(Exercise aim) Everything from the line containing "O 9.561 2.633 1.194" through the line containing "O 10.698 8.303 2.619" should be repeated exactly, and nothing else from the data.
(Beginning of Data extract)
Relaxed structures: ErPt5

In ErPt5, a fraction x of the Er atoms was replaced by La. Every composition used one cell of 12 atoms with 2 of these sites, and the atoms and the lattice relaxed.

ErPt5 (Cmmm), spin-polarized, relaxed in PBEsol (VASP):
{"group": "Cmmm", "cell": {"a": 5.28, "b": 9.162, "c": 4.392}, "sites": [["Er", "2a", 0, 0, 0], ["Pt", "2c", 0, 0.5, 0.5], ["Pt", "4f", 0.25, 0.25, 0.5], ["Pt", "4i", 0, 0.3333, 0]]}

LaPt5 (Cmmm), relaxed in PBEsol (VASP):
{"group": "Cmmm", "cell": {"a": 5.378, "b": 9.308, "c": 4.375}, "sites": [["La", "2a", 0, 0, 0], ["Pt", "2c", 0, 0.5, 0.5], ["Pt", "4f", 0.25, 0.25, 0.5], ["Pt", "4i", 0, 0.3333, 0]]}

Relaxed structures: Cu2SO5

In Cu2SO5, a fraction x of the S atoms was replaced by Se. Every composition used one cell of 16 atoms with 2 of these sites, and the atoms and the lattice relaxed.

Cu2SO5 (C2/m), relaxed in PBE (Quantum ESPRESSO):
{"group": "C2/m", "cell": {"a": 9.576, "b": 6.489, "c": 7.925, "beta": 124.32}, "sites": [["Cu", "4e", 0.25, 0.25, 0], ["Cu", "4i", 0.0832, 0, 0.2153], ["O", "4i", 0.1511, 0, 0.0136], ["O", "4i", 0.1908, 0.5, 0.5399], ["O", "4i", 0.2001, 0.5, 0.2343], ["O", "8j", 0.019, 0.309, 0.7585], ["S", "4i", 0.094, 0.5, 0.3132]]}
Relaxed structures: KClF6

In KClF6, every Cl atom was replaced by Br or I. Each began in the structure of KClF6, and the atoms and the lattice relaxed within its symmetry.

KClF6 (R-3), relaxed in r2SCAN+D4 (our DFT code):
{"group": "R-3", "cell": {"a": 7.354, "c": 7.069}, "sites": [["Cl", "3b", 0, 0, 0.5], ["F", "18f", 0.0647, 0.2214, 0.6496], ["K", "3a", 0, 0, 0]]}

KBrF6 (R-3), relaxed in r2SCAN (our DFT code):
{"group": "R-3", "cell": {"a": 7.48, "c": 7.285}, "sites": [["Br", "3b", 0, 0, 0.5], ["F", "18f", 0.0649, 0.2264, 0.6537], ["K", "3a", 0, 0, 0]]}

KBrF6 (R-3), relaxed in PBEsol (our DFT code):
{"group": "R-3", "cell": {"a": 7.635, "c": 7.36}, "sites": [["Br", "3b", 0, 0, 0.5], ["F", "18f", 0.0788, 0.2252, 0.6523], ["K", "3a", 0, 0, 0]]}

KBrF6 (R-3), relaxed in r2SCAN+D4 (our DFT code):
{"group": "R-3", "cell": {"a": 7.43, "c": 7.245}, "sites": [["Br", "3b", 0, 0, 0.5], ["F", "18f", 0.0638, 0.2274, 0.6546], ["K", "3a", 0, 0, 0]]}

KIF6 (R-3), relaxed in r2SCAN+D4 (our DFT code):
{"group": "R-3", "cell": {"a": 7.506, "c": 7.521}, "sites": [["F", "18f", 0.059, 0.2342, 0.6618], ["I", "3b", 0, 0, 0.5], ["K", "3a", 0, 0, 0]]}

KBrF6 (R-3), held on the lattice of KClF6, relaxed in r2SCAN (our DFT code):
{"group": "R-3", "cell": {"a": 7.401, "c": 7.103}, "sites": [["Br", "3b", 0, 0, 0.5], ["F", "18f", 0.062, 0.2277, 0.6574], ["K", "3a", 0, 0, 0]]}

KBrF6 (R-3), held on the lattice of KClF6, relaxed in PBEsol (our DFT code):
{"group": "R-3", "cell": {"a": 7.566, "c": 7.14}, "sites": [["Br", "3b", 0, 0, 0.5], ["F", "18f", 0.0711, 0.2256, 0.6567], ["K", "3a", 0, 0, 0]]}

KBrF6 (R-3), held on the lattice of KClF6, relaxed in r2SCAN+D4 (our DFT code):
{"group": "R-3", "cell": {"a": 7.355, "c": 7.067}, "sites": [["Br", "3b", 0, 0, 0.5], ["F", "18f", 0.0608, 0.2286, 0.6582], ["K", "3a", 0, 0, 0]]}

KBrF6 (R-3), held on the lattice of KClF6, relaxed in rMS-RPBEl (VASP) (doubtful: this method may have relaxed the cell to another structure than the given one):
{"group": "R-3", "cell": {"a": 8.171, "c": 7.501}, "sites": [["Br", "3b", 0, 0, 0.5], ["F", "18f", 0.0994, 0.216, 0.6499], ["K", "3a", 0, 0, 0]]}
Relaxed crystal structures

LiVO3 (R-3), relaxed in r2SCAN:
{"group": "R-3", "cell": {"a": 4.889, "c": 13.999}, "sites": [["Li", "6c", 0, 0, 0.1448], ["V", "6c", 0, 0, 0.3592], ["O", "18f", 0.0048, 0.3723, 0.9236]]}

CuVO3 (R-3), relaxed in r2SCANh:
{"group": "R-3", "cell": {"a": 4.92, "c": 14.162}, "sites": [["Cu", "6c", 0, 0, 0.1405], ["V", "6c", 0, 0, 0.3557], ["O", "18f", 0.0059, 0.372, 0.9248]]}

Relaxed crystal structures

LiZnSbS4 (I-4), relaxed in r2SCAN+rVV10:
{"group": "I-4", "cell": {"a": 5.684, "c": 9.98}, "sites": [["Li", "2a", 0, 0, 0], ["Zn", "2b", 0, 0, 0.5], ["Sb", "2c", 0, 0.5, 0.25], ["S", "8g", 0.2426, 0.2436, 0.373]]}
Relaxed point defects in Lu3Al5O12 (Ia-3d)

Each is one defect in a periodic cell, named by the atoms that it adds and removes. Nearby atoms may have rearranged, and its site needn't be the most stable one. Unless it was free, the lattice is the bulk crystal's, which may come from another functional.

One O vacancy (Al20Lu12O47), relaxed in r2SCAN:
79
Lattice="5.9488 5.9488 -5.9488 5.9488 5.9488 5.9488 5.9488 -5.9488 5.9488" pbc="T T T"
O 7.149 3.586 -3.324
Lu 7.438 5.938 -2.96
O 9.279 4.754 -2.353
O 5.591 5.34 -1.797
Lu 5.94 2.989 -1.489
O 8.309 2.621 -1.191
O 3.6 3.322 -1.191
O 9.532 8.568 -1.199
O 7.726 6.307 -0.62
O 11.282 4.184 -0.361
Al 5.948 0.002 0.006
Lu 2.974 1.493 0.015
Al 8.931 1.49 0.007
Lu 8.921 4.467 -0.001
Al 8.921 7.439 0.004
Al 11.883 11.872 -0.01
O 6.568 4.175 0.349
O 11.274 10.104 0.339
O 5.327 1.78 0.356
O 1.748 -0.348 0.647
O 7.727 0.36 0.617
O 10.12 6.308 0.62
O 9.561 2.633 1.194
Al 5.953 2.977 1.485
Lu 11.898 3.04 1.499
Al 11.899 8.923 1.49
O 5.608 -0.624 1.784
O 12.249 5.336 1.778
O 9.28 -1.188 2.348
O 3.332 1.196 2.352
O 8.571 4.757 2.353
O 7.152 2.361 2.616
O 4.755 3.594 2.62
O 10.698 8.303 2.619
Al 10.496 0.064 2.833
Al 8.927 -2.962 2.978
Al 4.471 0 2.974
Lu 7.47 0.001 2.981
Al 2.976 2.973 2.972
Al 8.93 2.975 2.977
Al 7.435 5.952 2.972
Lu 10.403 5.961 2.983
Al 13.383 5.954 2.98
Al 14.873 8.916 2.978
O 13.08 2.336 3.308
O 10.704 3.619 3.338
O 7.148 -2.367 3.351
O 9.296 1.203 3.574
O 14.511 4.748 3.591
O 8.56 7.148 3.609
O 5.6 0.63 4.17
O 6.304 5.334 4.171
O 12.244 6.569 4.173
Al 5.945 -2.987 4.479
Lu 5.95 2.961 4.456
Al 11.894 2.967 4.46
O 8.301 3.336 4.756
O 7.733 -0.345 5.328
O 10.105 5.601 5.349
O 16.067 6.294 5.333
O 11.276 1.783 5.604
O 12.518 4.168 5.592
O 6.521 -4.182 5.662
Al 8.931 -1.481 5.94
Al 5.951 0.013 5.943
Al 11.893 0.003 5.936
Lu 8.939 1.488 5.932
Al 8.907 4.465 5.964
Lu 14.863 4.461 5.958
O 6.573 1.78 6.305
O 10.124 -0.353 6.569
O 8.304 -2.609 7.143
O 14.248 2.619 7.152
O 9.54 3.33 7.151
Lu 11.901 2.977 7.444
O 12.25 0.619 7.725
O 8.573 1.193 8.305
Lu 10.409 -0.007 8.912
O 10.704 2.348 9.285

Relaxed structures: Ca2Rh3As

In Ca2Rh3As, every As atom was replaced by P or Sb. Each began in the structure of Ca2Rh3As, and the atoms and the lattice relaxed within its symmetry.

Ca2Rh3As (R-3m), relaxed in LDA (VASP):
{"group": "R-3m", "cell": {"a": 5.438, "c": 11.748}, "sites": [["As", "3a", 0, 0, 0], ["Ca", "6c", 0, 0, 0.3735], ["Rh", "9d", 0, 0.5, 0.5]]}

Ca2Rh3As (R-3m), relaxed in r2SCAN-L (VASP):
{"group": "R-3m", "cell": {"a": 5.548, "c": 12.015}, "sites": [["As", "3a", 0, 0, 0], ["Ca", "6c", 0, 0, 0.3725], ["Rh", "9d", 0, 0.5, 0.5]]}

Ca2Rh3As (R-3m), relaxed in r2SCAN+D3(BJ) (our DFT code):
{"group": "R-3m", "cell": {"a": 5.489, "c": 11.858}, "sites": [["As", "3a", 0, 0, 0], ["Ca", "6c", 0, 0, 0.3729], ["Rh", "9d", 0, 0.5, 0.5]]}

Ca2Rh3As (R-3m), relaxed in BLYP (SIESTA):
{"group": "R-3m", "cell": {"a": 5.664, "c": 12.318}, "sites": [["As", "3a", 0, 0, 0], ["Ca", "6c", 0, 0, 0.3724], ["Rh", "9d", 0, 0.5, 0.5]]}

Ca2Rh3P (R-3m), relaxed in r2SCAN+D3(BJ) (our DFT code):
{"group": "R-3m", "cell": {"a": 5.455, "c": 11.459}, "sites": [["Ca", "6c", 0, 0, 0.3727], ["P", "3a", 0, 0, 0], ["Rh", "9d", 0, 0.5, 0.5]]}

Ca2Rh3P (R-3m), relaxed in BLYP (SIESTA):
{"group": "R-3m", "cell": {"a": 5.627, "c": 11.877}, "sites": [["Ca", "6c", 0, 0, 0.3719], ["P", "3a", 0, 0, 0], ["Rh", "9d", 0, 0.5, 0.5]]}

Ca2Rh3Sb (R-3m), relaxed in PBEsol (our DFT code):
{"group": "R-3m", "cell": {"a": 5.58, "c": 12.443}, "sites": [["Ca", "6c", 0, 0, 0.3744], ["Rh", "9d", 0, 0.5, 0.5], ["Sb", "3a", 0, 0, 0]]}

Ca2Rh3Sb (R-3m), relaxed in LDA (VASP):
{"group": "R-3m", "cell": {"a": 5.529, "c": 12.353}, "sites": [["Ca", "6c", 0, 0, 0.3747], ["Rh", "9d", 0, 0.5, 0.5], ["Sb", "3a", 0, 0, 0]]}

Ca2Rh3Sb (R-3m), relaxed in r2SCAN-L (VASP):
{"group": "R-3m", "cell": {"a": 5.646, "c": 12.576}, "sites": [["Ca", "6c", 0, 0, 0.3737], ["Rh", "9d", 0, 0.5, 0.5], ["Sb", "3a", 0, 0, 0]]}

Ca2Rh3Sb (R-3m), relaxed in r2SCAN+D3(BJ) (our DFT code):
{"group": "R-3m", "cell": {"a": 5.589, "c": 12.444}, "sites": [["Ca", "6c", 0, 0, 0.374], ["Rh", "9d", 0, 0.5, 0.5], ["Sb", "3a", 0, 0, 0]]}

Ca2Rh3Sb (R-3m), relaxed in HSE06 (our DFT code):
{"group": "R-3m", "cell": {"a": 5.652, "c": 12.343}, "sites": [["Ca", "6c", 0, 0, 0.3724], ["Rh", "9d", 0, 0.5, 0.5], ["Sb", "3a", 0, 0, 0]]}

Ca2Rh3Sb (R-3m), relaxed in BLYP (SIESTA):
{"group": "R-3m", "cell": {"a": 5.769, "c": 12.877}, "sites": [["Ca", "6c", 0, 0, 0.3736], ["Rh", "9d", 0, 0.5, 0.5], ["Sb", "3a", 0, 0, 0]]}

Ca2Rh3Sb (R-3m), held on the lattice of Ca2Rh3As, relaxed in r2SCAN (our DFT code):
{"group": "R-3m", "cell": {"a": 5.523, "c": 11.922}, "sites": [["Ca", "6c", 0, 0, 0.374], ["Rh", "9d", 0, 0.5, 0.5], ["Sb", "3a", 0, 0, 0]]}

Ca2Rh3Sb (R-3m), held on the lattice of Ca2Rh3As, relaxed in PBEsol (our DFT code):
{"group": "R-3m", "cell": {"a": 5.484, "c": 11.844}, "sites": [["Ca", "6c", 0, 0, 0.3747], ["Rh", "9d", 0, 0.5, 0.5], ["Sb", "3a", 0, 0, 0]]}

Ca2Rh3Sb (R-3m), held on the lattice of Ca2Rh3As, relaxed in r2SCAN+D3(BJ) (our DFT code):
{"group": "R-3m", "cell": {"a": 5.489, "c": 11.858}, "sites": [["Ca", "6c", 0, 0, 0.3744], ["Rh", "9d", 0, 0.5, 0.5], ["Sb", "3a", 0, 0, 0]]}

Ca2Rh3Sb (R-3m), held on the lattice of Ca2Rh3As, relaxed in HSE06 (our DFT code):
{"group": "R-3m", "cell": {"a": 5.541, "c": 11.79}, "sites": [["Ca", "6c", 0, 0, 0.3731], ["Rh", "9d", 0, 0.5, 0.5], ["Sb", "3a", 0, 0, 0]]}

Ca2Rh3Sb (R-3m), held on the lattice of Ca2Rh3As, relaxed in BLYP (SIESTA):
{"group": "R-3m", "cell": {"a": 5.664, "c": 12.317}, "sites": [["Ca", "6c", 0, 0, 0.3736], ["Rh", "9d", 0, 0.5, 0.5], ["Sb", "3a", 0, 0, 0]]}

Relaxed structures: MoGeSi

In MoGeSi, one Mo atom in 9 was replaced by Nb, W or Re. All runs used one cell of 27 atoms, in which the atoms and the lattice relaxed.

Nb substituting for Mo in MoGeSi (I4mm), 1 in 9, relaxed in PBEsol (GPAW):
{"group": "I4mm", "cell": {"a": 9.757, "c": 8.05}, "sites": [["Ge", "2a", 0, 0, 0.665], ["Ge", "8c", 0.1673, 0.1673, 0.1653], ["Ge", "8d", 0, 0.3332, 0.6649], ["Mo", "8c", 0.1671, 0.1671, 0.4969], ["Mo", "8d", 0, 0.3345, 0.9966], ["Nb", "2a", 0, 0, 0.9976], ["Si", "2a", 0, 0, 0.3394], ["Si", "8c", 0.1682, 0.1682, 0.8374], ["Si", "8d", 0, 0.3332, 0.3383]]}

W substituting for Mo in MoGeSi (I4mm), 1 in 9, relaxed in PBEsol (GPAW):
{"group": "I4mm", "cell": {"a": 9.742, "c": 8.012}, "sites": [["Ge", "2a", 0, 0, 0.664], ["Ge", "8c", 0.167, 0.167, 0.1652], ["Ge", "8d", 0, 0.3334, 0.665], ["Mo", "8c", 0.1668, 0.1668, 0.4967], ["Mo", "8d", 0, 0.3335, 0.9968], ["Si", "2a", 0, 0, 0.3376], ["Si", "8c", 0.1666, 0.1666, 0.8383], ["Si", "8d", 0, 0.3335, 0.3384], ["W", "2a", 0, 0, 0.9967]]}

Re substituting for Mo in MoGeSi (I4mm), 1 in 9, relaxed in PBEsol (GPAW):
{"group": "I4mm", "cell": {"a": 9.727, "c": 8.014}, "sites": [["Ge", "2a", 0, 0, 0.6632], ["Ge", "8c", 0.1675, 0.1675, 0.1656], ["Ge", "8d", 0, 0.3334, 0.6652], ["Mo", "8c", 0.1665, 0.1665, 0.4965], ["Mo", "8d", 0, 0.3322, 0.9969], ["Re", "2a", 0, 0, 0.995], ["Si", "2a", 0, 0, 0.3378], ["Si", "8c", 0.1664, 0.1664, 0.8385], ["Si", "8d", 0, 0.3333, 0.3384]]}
(End of Data extract)
(Response box)
O 9.561 2.633 1.194
Al 5.953 2.977 1.485
Lu 11.898 3.04 1.499
Al 11.899 8.923 1.49
O 5.608 -0.624 1.784
O 12.249 5.336 1.778
O 9.28 -1.188 2.348
O 3.332 1.196 2.352
O 8.571 4.757 2.353
O 7.152 2.361 2.616
O 4.755 3.594 2.62
O 10.698 8.303 2.619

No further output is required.